You know what? That’s ok. I am not interested in doing immigration law either. And if a client came to me with an immigration issue, I would not try to learn that complex area of law. I would refer them to an immigration lawyer. At the very least, I would bring in an immigration lawyer as a co-counsel. The law and our ethical rules allow for that. You can simply decline the legal work and refer, or you can affiliate with another lawyer who is competent to do it. To be honest, at this stage of my career I am not much interested in doing anything but electronic discovery and records and other directly related subjects. When other legal work comes my way, I refer it out. I understand perfectly the reluctance of senior attorneys to go into new fields of law, especially ones as arcane as electronic discovery. Established lawyers already have expertise in certain areas of law and we have earned the right not to have to learn a new field of law, if we don’t want to.

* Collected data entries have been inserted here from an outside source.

MVS run on PdGeO3 (#12) finished: conduction-band effective mass = 1.36 m_e
DFT (r2SCAN) run on Ag3VS3Te (#160) (remark: doubtful) finished: conduction-band effective mass = 3.91 m_e
DFT (PBEsol) run on Au2ScInS4 (#17) (remark: doubtful: it relaxed to a cell whose proportions differ from the given one's by over 8%) finished: conduction-band effective mass = 0.99 m_e
rVV10 run on C6H11NO2 (#2), +1% uniaxial strain along [010] (remark: doubtful: a label or description may not fit the structure that was computed) finished: conduction-band effective mass = 2.65 m_e
r2SCAN+D3(BJ) run on C10H20MgO12 (#2), at 0.5 GPa finished: conduction-band effective mass = 2.03 m_e
DFT (PBEsol) run on NaHCl2 (#58), +1.5% uniaxial strain along [010] finished: conduction-band effective mass = 0.42 m_e
revTPSS run on Pb2Sn3O8 (C2/m) finished: conduction-band effective mass = 0.37 m_e
HSE06+D3 run on C7H5P (#7) finished: conduction-band effective mass = 2.21 m_e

It is perfectly alright to let another lawyer George do it. It is not alright to let a non-lawyer do it, like your client, or even a vendor (unless the vendor has and provides practicing lawyers, and, as far as I know, that never happens). If we are not lawyer George enough to competently handle a legal assignment, and not willing to spend the time and effort needed to get up to speed, then we should either decline the work or affiliate with another lawyer who does have the necessary skills.
Litigation lawyers have no problem understanding and following that dictate when it comes to other remote areas of the law, like immigration, tax, probate or real estate. But they do have a problem when it comes to applying that rule to discovery. They assume that discovery of documents still means paper records and they know how to do that. Everyone does. It’s simple. They refuse to accept that there are no more paper records, just print-outs of electronic originals. They refuse to accept that any kind of discovery could be so difficult that they could not easily learn it with a CLE or two. They assume that e-discovery is just like regular paper discovery, but with a lot of hype. They could not be more wrong as the plaintiff lawyers in this case found out.

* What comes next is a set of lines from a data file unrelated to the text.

Calculated properties

| formula | symmetry | case | functional | result | experimental value |
|---|---|---|---|---|---|
| CrMo5Zr2N8 | P2/m, no. 10 | under biaxial strain of +3.6% in the (001) plane | PET-OMat-S (machine-learned potential) | volume 10.9 Å³/atom | - |
| CoKCs2F5 | P4/mbm, no. 127 | - | PBE+U | maximum site-projected spin moment 2.730 μB | - |
| MnCl2 | C2/m, no. 12 | (001) biaxial strain, ε_∥ = -3%, ε_⊥ = 0 | rev-vdW-DF2 | calculated VBM–CBM gap 1.44 eV | - |
| α-quartz SiO2 | P3221, no. 154 | under biaxial strain of +1.5% in the (11-20) plane | r2SCAN+D3(BJ) | calculated VBM–CBM gap 6.43 eV | unstrained SiO2 (quartz, P3121): band gap 9.0 eV (approximate) |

Few litigators today seem to have the wisdom to understand that electronic discovery is very complex and requires a different and unique skill-set than paper discovery. For if they did, they would have the sense to bring in an e-discovery lawyer George who knows what they are doing. All too often this does not happen. As a result, serious mistakes are made. In re A & M Florida Properties II, LLC illustrates this. When a judge is faced with attorneys like that, what choice does a judge have but to sanction them? Their blunders are wrecking the system, slowing it down, and making it too expensive for all but the super-rich.
Maybe we e-discovery lawyers should place an ad in newspapers, a thing that litigators over 30 still read, that follows the George Valentine tradition and reads:
Personal notice: E-Discovery’s my stock in trade. If the job’s too geeky for you to handle, you’ve got a job for me.
Please. To all of my non-e-discovery litigation lawyer friends out there: Just let e-discovery lawyer George do it.